■ **WHAT YOU SHOULD DO**:
Wherever a line of the data contains "theoretical", copy that line.

■ **TASK INPUT**:
=== Section Start ===

Calculated properties

Within optB88-vdW, claudetite I (arsenic trioxide) is found to have a theoretical minimum vertical gap between the valence and conduction bands of 3.90 eV. As measured, As2O3 (P21/c) has a band gap of 4.0 eV (monoclinic).
Within G0W0 from HSE06, LaSbS2Br2 (P21/c, no. 14) (r2SCAN+rVV10 optimized structure) is found to have a theoretical minimum vertical gap between the valence and conduction bands of 3.65 eV.
Ba2RbP5O15 (Pc, no. 7) (structure relaxed at the r²SCAN level) was studied in evGW0, where its theoretical minimum vertical gap between the valence and conduction bands equals 9.19 eV.
Within TASK, TaTlS3 (Pnma, no. 62) (structure relaxed at the r²SCAN level) is found to have a theoretical minimum vertical gap between the valence and conduction bands of 1.11 eV. As measured, TaTlS3 (Pnma) has a band gap of 0.78 eV (chain structure of edge-sharing double octahedra, powder, optical measurement).
jalpaite (CuAg3S2) (structure relaxed at the r²SCAN level) was studied in DD-RSH-CAM with spin-orbit coupling, where its theoretical minimum vertical gap between the valence and conduction bands equals 1.04 eV. Experiment gives it a band gap of 1.05 eV (jalpaite, 298 K, direct).
chromium(II) fluoride (P21/c, no. 14) was studied in HSE06+D3 (remark: D3 may have made this false), where its theoretical minimum vertical gap between the valence and conduction bands equals 3.93 eV.
barium magnesium fluoride (Cmc21, no. 36) was studied in PBE0, where its theoretical minimum vertical gap between the valence and conduction bands equals 10.00 eV. Experiment gives it an optical gap of 9.5 eV (absorption onset from transmission and excitation spectra).
ZrSeS (P3m1, no. 156) was studied in r²SCANh, where its theoretical minimum vertical gap between the valence and conduction bands equals 2.12 eV.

=== Section End ===

■ **PROBLEM SOLUTION**:
Within optB88-vdW, claudetite I (arsenic trioxide) is found to have a theoretical minimum vertical gap between the valence and conduction bands of 3.90 eV. As measured, As2O3 (P21/c) has a band gap of 4.0 eV (monoclinic).
Within G0W0 from HSE06, LaSbS2Br2 (P21/c, no. 14) (r2SCAN+rVV10 optimized structure) is found to have a theoretical minimum vertical gap between the valence and conduction bands of 3.65 eV.
Ba2RbP5O15 (Pc, no. 7) (structure relaxed at the r²SCAN level) was studied in evGW0, where its theoretical minimum vertical gap between the valence and conduction bands equals 9.19 eV.
Within TASK, TaTlS3 (Pnma, no. 62) (structure relaxed at the r²SCAN level) is found to have a theoretical minimum vertical gap between the valence and conduction bands of 1.11 eV. As measured, TaTlS3 (Pnma) has a band gap of 0.78 eV (chain structure of edge-sharing double octahedra, powder, optical measurement).
jalpaite (CuAg3S2) (structure relaxed at the r²SCAN level) was studied in DD-RSH-CAM with spin-orbit coupling, where its theoretical minimum vertical gap between the valence and conduction bands equals 1.04 eV. Experiment gives it a band gap of 1.05 eV (jalpaite, 298 K, direct).
chromium(II) fluoride (P21/c, no. 14) was studied in HSE06+D3 (remark: D3 may have made this false), where its theoretical minimum vertical gap between the valence and conduction bands equals 3.93 eV.
barium magnesium fluoride (Cmc21, no. 36) was studied in PBE0, where its theoretical minimum vertical gap between the valence and conduction bands equals 10.00 eV. Experiment gives it an optical gap of 9.5 eV (absorption onset from transmission and excitation spectra).
ZrSeS (P3m1, no. 156) was studied in r²SCANh, where its theoretical minimum vertical gap between the valence and conduction bands equals 2.12 eV.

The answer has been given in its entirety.